(1.) This is an application under Article 226 of the Constitution by a person who was holding a post of a fitter and went on leave for two months. He rejoined at the end of the leave on May 21, 1954, and it appears that on May 23, 1954, he did not attend the Office on the ground that May 23, was a rest day for him. He did not subsequently resume his duties until May 28. On that date he produced a certificate from a railway doctor that he was fit to resume his duties, the certificate having been actually given by the doctor on May 27. A notice was then served upon him to show cause why because of certain conduct alleged to be misconduct, action should not be taken against him, the action mentioned being permanent reversion to the post of Basic Fitter in the grade of Rs. 35 -60 per month. The notice also called upon him to show cause why any lesser penalty should not be inflicted. The petitioner gave his explanation and it appears that subsequently respondent No. 1, who is the Divisional Mechanical Engineer, passed an order permanently reverting him to the post of Basic Fitter in the grade of Rs. 35 -60 per month. The petitioner appealed to the Divisional Transportation Superintendent, who passed an order, in the first instance, on October 28, 1955, asking the petitioner to resume his original, post with effect from November 1, 1955, and ultimately he confirmed this order on September 29, 1956. In the result, therefore, the petitioner was punished by being reduced to the post on a lower grade for the period from October 1, 1954, to October 31, 1955.
(2.) THE petitioner has come to this Court under Article 226 of the Constitution, and it is urged on his behalf, in the first instance, that the notice which called upon him to show cause why he should not be reduced to a lower post or a lesser penalty should not be imposed upon him was vitiated because it was vague. Now, there is no substance in this contention because the only alleged vagueness consists in the fact that the petitioner Avas not told whether the order which the Foreman had passed calling upon him to explain his absence on May 23, 1954, was oral or was passed in writing. It seems to us that this is not really a complaint which could, be utilized to characterise the notice which was given as a vague one; nor can it be said that the notice was vitiated because of the absence of mention in the notice as to whether the order which the foreman gave was oral or was in writing.

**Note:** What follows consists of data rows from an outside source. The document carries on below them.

{"formula": "SrTi0.25Ge0.75O3/BiGaO3 on a (001) Ba0.5Pb0.5TiO3 substrate", "xc": "an ML model of a dielectric-dependent hybrid + spin-orbit coupling", "remark": "this method failed a lab check", "valence band lineup (SrTi0.25Ge0.75O3 measured from BiGaO3) [eV]": -0.79}
{"formula": "BaHf0.75Ti0.25O3/LaAl0.75In0.25O3 on a (001) KTaO3 substrate", "xc": "an ML model of a dielectric-dependent hybrid + spin-orbit coupling", "remark": "this method failed a lab check", "valence band lineup (BaHf0.75Ti0.25O3 measured from LaAl0.75In0.25O3) [eV]": -0.16}
{"formula": "β-AlGaO3/β-Al0.75Ga1.25O3 on β-Al0.25Ga1.75O3(−201)", "xc": "an ML model of a dielectric-dependent hybrid + spin-orbit coupling", "remark": "this method failed a lab check", "valence band lineup (β-AlGaO3 measured from β-Al0.75Ga1.25O3) [eV]": -0.07}
{"formula": "Na0.5Ag0.5Ta0.5Nb0.5O3/NaTa0.75Nb0.25O3 on a (001) LaAlO3 substrate", "xc": "an ML model of a dielectric-dependent hybrid + spin-orbit coupling", "remark": "this method failed a lab check", "valence band lineup (Na0.5Ag0.5Ta0.5Nb0.5O3 measured from NaTa0.75Nb0.25O3) [eV]": 1.12}
{"formula": "KTa0.25Sb0.75O3/KTaO3 on PbTiO3(001)", "xc": "an ML model of a dielectric-dependent hybrid + spin-orbit coupling", "remark": "this method failed a lab check", "valence band lineup (KTa0.25Sb0.75O3 measured from KTaO3) [eV]": -0.34}
{"formula": "YInO3/Sr0.5Pb0.5HfO3 on a (001) KNbO3 substrate", "xc": "an ML model of a dielectric-dependent hybrid + spin-orbit coupling", "remark": "this method failed a lab check", "valence band lineup (YInO3 measured from Sr0.5Pb0.5HfO3) [eV]": -0.51}
{"formula": "KTaO3/Sr0.5Pb0.5HfO3 on a (001) LaGaO3 substrate", "xc": "an ML model of a dielectric-dependent hybrid + spin-orbit coupling", "remark": "this method failed a lab check", "valence band lineup (KTaO3 measured from Sr0.5Pb0.5HfO3) [eV]": -1.23}
{"formula": "β-Al0.5In0.25Ga1.25O3/β-(Al0.375Ga0.625)2O3 on a (−201) β-Al0.75Ga1.25O3 substrate", "xc": "an ML model of a dielectric-dependent hybrid + spin-orbit coupling", "remark": "this method failed a lab check", "valence band lineup (β-Al0.5In0.25Ga1.25O3 measured from β-Al0.75Ga1.25O3) [eV]": 0.33}
{"formula": "SrSnO3/KTaO3 on a (001) Ba0.5Ca0.5HfO3 substrate", "xc": "an ML model of a dielectric-dependent hybrid + spin-orbit coupling", "remark": "this method failed a lab check", "valence band lineup (SrSnO3 measured from KTaO3) [eV]": -0.55}
{"formula": "SrTiO3/Ba0.5Sr0.5TiO3 on a (001) SrTiO3 substrate", "xc": "an ML model of a dielectric-dependent hybrid + spin-orbit coupling", "remark": "this method failed a lab check", "valence band lineup (SrTiO3 measured from Ba0.5Sr0.5TiO3) [eV]": -0.03}
{"formula": "β-(In0.125Ga0.875)2O3/β-Al0.75In0.5Ga0.75O3 on a (−201) β-Al1.5In0.5O3 substrate", "xc": "an ML model of a dielectric-dependent hybrid + spin-orbit coupling", "remark": "this method failed a lab check", "valence band lineup (β-In0.25Ga1.75O3 measured from β-Al0.75In0.5Ga0.75O3) [eV]": -0.16}
{"formula": "LaAl0.75Sc0.25O3/CaHfO3 on a (001) SrZrO3 substrate", "xc": "an ML model of a dielectric-dependent hybrid + spin-orbit coupling", "remark": "this method failed a lab check", "valence band lineup (LaAl0.75Sc0.25O3 measured from CaHfO3) [eV]": 0.52}
{"formula": "β-AlScO3/β-(Al0.75In0.25)2O3 on a (010) β-Ga2O3 substrate", "xc": "an ML model of a dielectric-dependent hybrid + spin-orbit coupling", "remark": "this method failed a lab check", "valence band lineup (β-AlScO3 measured from β-Al1.5In0.5O3) [eV]": 0.31}
{"formula": "SrSn0.25Ti0.75O3/KTaO3 on a (001) KTaO3 substrate", "xc": "an ML model of a dielectric-dependent hybrid + spin-orbit coupling", "remark": "this method failed a lab check", "valence band lineup (SrSn0.25Ti0.75O3 measured from KTaO3) [eV]": 0.17}
{"formula": "YInO3/AgTaO3 on Ca0.5Pb0.5Zr0.5Ge0.5O3(001)", "xc": "an ML model of a dielectric-dependent hybrid + spin-orbit coupling", "remark": "this method failed a lab check", "valence band lineup (YInO3 measured from AgTaO3) [eV]": -0.44}
{"formula": "β-AlGaO3/β-Ga2O3 on a (001) β-Al1.25In0.25Ga0.5O3 substrate", "xc": "an ML model of a dielectric-dependent hybrid + spin-orbit coupling", "remark": "this method failed a lab check", "valence band lineup (β-AlGaO3 measured from β-Ga2O3) [eV]": -0.10}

(3.) IN our opinion, this contention has no substance either. Even if the first notice told the petitioner that he had to show cause why he should not be reduced to a lower post, that was a superfluity; but whether it was a superfluity or not, it does not render the second notice which specifically told the petitioner the action proposed to be taken against him a mere routine matter. In the result, therefore, the second notice which was given to the petitioner was a valid notice. Two notices were given to the petitioner and an opportunity was given to him first to show cause against the misconduct, and, in the second instance, to show cause against the punishment which, it was proposed, would be inflicted upon him.